Your task
According to the mailing list message about username validation, what result does usercontribs give when "1.2.3.0/24" is passed in?
───── Text passage
I turns out, this is a little more complicated than it appeared at first;
usercontribs and list users have different concepts of "invalid". If you ask
for usercontribs on "1.2.3.4", it's valid. If you pass in "1.2.3.0/24", you
get baduser.. But list users returns:
{
"batchcomplete": "",
"query": {
"users": [
{
"name": "1.2.3.4",
"invalid": ""
}
]
}
}
which I guess makes sense in that context since it can't map it to a userid. I
can work around this, but mentioning it for the sake of some poor developer
searching the archives N years from now trying to figure it out :-)
> On Aug 19, 2021, at 6:21 PM, Bryan Davis <[email protected]> wrote:
>
> On Thu, Aug 19, 2021 at 4:04 PM Roy Smith <[email protected]> wrote:
>>
>> I've got a tool which parses sockpuppet investigation (SPI) pages and does
>> some analysis. One of the steps is I need to validate that all of the
>> usernames found in the SPI report are valid. I do that by sequentially
>> calling usercontribs on each name with uclimit=1 and seeing if I get a
>> baduser error.
──────────
───── Data for analysis
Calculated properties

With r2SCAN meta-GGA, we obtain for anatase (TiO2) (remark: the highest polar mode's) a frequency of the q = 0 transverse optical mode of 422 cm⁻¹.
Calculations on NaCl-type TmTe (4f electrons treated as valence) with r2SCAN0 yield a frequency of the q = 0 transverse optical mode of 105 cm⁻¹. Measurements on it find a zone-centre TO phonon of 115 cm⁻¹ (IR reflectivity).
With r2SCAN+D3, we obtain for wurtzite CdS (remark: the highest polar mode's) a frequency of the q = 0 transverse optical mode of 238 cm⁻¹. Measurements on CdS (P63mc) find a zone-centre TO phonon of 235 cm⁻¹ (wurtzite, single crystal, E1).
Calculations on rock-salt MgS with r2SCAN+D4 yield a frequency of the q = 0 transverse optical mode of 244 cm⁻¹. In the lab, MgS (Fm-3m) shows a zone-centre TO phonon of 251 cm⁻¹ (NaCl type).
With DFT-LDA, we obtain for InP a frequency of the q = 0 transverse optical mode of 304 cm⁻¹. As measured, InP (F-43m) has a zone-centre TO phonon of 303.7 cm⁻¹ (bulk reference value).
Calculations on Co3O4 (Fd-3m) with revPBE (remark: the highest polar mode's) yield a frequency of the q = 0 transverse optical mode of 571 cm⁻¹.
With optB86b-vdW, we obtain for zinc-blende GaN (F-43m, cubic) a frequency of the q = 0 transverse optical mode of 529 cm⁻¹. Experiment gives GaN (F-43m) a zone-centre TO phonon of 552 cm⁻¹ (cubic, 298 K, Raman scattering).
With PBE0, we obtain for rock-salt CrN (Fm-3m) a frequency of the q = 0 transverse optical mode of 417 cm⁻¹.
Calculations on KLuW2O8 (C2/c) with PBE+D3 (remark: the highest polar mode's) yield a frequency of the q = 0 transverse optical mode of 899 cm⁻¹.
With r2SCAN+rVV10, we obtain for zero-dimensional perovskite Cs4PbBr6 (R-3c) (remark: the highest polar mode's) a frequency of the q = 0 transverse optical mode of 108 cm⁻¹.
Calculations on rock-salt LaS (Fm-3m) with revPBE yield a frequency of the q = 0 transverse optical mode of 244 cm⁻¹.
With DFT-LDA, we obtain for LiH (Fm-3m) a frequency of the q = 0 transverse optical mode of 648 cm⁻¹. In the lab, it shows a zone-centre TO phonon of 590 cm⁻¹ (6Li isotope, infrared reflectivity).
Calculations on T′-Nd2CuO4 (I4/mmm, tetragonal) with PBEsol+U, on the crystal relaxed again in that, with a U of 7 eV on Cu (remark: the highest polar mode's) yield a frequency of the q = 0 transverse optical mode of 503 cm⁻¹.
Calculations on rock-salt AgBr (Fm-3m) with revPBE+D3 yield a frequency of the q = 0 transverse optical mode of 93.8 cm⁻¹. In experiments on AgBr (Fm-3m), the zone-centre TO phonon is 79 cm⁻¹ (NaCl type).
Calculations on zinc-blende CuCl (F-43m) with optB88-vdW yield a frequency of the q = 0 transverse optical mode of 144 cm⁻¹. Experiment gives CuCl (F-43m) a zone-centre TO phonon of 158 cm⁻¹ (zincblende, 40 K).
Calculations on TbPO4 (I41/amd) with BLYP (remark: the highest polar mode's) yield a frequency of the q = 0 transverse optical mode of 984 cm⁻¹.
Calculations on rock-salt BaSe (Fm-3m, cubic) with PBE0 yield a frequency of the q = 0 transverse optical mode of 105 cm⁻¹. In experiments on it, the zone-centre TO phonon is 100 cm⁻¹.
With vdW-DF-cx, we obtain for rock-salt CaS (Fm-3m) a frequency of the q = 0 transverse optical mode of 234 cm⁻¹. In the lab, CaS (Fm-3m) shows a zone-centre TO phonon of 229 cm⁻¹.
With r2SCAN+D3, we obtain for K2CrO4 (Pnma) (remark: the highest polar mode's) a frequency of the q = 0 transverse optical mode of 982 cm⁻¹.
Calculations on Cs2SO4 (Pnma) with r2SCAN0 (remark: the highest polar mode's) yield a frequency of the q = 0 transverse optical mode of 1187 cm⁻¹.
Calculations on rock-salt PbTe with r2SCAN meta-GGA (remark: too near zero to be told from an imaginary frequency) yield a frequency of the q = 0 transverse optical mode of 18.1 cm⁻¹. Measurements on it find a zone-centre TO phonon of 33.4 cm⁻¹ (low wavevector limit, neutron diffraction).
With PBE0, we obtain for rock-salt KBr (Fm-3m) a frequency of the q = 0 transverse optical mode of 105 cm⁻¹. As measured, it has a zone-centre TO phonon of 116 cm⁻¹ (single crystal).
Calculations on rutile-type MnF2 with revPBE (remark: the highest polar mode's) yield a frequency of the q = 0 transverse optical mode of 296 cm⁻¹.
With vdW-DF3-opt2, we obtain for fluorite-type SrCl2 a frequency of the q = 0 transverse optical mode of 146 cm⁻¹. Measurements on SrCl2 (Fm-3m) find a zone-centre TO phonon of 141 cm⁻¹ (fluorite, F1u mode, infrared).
──────────
Reply
It gives baduser.